BALTIMORE – Holiday cheer can be pretty difficult when you are behind bars for a murder you didn’t commit, as Michael Austin was for 27 years.
“You’d say, ‘Happy Thanksgiving’ to someone and they’d look at you funny, like you were crazy, like, ‘Who you kidding, nothing happy about it,'” he said.
But these days, Austin has plenty to be thankful for.
He is thankful for Centurion Ministries, the non-profit legal defense group that took up his case, and for Larry Nathans and Booth Ripke, the Baltimore lawyers who helped him win his freedom on Dec. 28, 2001. There is Yvonne Rahman, the prison volunteer who urged him to contact Centurion and later became his girlfriend.
And there is the $1.4 million that the state of Maryland last week said it would pay Austin as restitution for those 27 lost years. He plans to use some of that money, which will be paid out over the next decade, to realize the dream of a music career that was sparked when a cellmate taught him to read music and play the trumpet and keyboard.
Austin was 25 when he was accused in the April 29, 1974, murder of Roy Kellam, a security guard at a Baltimore grocery. Eyewitnesses described a killer who had lighter complexion and was 7 inches shorter, but Austin was convicted on March 27, 1975, after a trial that was later judged to have been plagued by faulty use of evidence and incompetent representation.
In 1994, Austin took Rahman’s advice and sent a letter to Centurion, a New Jersey-based nonprofit that helps prisoners it believes are innocent.
Centurion has three criteria for taking a case: The facts of the case have to point overwhelmingly to evidence of wrongful imprisonment, the inmate must be poor and out of appeals, and it must be likely that he would lead a productive life and not get in trouble again if released.

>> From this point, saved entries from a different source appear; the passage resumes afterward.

Task: estimate the ML-HSE06+SOC result for Ge/In0.375Al0.625As on GaAs(110) (remark: this method failed a lab check).
Answer: conduction band lineup (In$_{0.375}$Al$_{0.625}$As measured from Ge) 0.1 eV

Task: estimate the ML-r²SCAN result for Sr$_{2}$Ga$_{2}$SnO$_{7}$ (P2$_{1}$) (evaluated at temperature T = 300 K).
Answer: κ$_{lat}$ without phonon-isotope scattering 2.0 W m⁻¹ K⁻¹

Task: estimate the ML model of the study of a defect (r²SCAN+rVV10, against HSE06's band edges) result for interstitial H in SrBiCuS3 (Pnma) (remark: further charges may be stable).
Answer: defect formation energy (DFE) with E$_{F}$ at the center of the band gap, under defect-favoring growth conditions 1.5 eV

Q: What does ML-r²SCAN+rVV10 with HSE06 band edges give for ZnWO$_{4}$ (010) with a Mg (0001) overlayer?
A: The Schottky barrier height for electrons is 0.3 eV.

Q: What does ML-HSE give for NaSbSeS (P3m1)?
A: The estimated VBM–CBM gap is 1.4 eV.

Task: estimate the ML-r²SCAN result for a $\mathrm{V_{Ir}}^{0}$ center in ZrIr$_{2}$Mn$_{2}$ (I4/mmm) (in the iridium-rich limit).
Answer: formation enthalpy 2.1 eV

Task: estimate the ML-r²SCAN result for the GaP (100)–Pt$_{3}$In interface.
Answer: interface energy 0.3 J/m2

Task: estimate the ML-r²SCAN+rVV10 result for Cu$_{2}$GeSe$_{3}$ (010) with a PrCd (100) overlayer (remark: this method failed a lab check).
Answer: work of interfacial separation 2.8 J/m2

Task: estimate the ML-r²SCAN result for the ZnSe (001)–PdCoO$_{2}$ interface.
Answer: interface energy -1.2 J/m2

Q: What does ML-r²SCAN give for the HfTaN$_{3}$ (1 0 0) surface (Pba2)?
A: The E$_{vac}$ − E$_{VBM}$ is 5.9 eV.

Q: What does ML-r²SCAN give for TlIr(IO3)4 (C2)?
A: The formation enthalpy is -0.5 eV atom⁻¹.

Task: estimate the ML-r²SCAN result for Ac$_{2}$O(CN$_{2}$)$_{2}$ (C2/c) (temperature: 300).
Answer: direction-averaged phonon thermal conductivity of the isotopically pure crystal at 300 K from the Boltzmann transport equation with r2SCAN 3 W m⁻¹ K⁻¹

Q: What does ML-r²SCAN with HSE06 band edges give for the Si (111)–ScAg$_{4}$ interface (remark: this method failed a lab check)?
A: The Schottky barrier height for electrons is 0.3 eV.

Q: What does ML-r²SCAN give for the ZnS (110)–ZrNi interface?
A: The interface energy is -0.4 J/m2.

Task: estimate the ML-r²SCAN+rVV10 result for the TiSi$_{4}$O$_{10}$ (0 0 1) surface (P$\bar{4}$2$_{1}$m).
Answer: E$_{vac}$ − E$_{VBM}$ 7.8 eV

Q: What does ML-r²SCAN+rVV10 with HSE06 band edges give for the hexagonal MoS$_{2}$ (0001)/Ge$_{2}$ON$_{2}$ (110) interface?
A: The valence band lineup (MoS$_{2}$ measured from Ge$_{2}$ON$_{2}$) is 1.6 eV.

Task: estimate the ML-r²SCAN with HSE06 band edges result for Al on N's site in AlN (F-43m) (remark: further charges may be stable).
Answer: transition level ε(0/+) measured from the VBM 3.6 eV

Task: estimate the ML-r²SCAN result for NdPt (Cmcm).
Answer: K$_{0}$ 101 GPa

Task: estimate the ML-r²SCAN result for K2SiS6O21 (P-3).
Answer: electron effective mass 0.8 m_0

Task: estimate the ML-r²SCAN, from the Fermi surface result for Zr$_{5}$Se$_{4}$ (I4/m).
Answer: mean plasma energy ħω_p 2.5 eV

Task: estimate the ML-r²SCAN result for K$_{4}$YMg$_{2}$As$_{3}$Pd$_{2}$S$_{10}$ (C2/c).
Answer: estimated VBM–CBM gap 1.6 eV

Task: estimate the ML-r²SCAN+rVV10 with HSE06 band edges result for the BeF$_{2}$ (10$\bar{1}$0)/GaF$_{3}$ (01$\bar{1}$2) interface.
Answer: valence band lineup (BeF$_{2}$ measured from GaF$_{3}$) 0.0 eV

Task: estimate the ML-GGA-PBEsol result for Hf$_{4}$Zn$_{4}$Mo$_{3}$W$_{3}$N$_{16}$ (Cm).
Answer: estimated VBM–CBM gap 0.1 eV

Task: estimate the ML-DD-RSH-CAM result for a $\mathrm{O_{N}}$ center in TbHfTaN$_{4}$ (Pbca) (remark: further charges may be stable; 4f levels left out).
Answer: transition level ε(0/+) measured from the VBM 1.5 eV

“Right away, this case stood out,” said James McCloskey, Centurion’s executive director. Austin’s case easily met the first two criteria, he said, and the discipline that Austin displayed in earning his general equivalency diploma and learning to read and play music indicated that he was a good risk for the third.
After interviewing potential lawyers, Centurion tapped Nathans, who said his firm consequently spent “hundreds of hours on the case.”

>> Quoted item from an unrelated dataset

Properties predicted by machine learning for possibly hypothetical materials (not calculations).

compound & symmetry & system & functional & work function [eV] \\
\hline
Ca4Ta3Si9Tc12Pd2 & P1 & (001) surface & ML-r2SCAN & 3.23 \\
Mg$_{6}$Al$_{7}$ & No. 166 & (10$\bar{1}$7)-oriented surface & ML-r2SCAN & 3.83 \\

“The system is not friendly to reopening these matters,” Nathans said, noting initial opposition to looking into the case.
But the case was eventually reopened and Austin was freed. Since then, McCloskey said, Austin “has been a model.”
“We wish all the people we freed were Michael Austins,” McCloskey said.
On Nov. 17 the state Board of Public Works awarded Austin $1.4 million, the largest amount ever given an exonerated prisoner in Maryland.
Austin plans to use the money to buy a house and invest. But Austin, who also plays at jazz bars in the area in addition to speaking engagements, said this week that he might use some of the state money to market a demo compact disc of his music and try to get a recording contract.
Descending a flight of stairs into the basement of a Baltimore house he shares with Rahman, Austin walks past walls lined with pictures of Miles Davis, Charlie Parker and Billie Holiday, and approaches a keyboard cluttered with sheet music.
“This is my joy,” he says, gliding his long fingers over the ivory keys, leaning toward a microphone and softly crooning the words to “My Funny Valentine.”
He reaches into a cabinet and pulls out a copy of a CD with three tracks that he composed himself.
“They’re sort of a mix between (rhythm and blues) and jazz,” he says. He acknowledges that the market would be hard to break into. “But after what I’ve been through, I don’t think that anything is impossible.”